_What you should do_:
Copy every record below exactly as it stands.

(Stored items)
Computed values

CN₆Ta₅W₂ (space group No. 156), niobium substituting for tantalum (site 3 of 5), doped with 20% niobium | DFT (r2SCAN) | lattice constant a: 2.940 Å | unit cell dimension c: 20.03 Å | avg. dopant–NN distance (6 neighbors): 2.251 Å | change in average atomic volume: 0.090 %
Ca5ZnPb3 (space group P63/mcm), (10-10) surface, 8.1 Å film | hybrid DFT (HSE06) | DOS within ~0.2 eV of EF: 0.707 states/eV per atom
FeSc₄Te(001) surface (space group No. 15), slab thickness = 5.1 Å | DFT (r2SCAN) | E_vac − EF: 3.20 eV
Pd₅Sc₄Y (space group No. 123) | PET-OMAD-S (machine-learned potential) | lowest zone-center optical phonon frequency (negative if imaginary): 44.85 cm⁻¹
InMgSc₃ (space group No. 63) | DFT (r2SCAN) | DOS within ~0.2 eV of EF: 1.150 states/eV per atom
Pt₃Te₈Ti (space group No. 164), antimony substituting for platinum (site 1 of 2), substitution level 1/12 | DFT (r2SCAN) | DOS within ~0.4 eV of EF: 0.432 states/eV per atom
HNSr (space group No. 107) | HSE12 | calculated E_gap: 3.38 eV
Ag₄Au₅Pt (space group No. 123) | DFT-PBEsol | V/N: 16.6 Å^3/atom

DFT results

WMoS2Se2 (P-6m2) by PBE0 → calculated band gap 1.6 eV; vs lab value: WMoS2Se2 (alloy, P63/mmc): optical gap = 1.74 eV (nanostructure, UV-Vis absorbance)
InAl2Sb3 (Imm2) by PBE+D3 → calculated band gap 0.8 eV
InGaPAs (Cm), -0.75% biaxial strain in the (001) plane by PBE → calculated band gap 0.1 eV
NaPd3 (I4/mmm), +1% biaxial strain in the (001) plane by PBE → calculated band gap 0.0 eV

_Written reply_:
Computed values

CN₆Ta₅W₂ (space group No. 156), niobium substituting for tantalum (site 3 of 5), doped with 20% niobium | DFT (r2SCAN) | lattice constant a: 2.940 Å | unit cell dimension c: 20.03 Å | avg. dopant–NN distance (6 neighbors): 2.251 Å | change in average atomic volume: 0.090 %
Ca5ZnPb3 (space group P63/mcm), (10-10) surface, 8.1 Å film | hybrid DFT (HSE06) | DOS within ~0.2 eV of EF: 0.707 states/eV per atom
FeSc₄Te(001) surface (space group No. 15), slab thickness = 5.1 Å | DFT (r2SCAN) | E_vac − EF: 3.20 eV
Pd₅Sc₄Y (space group No. 123) | PET-OMAD-S (machine-learned potential) | lowest zone-center optical phonon frequency (negative if imaginary): 44.85 cm⁻¹
InMgSc₃ (space group No. 63) | DFT (r2SCAN) | DOS within ~0.2 eV of EF: 1.150 states/eV per atom
Pt₃Te₈Ti (space group No. 164), antimony substituting for platinum (site 1 of 2), substitution level 1/12 | DFT (r2SCAN) | DOS within ~0.4 eV of EF: 0.432 states/eV per atom
HNSr (space group No. 107) | HSE12 | calculated E_gap: 3.38 eV
Ag₄Au₅Pt (space group No. 123) | DFT-PBEsol | V/N: 16.6 Å^3/atom

DFT results

WMoS2Se2 (P-6m2) by PBE0 → calculated band gap 1.6 eV; vs lab value: WMoS2Se2 (alloy, P63/mmc): optical gap = 1.74 eV (nanostructure, UV-Vis absorbance)
InAl2Sb3 (Imm2) by PBE+D3 → calculated band gap 0.8 eV
InGaPAs (Cm), -0.75% biaxial strain in the (001) plane by PBE → calculated band gap 0.1 eV
NaPd3 (I4/mmm), +1% biaxial strain in the (001) plane by PBE → calculated band gap 0.0 eV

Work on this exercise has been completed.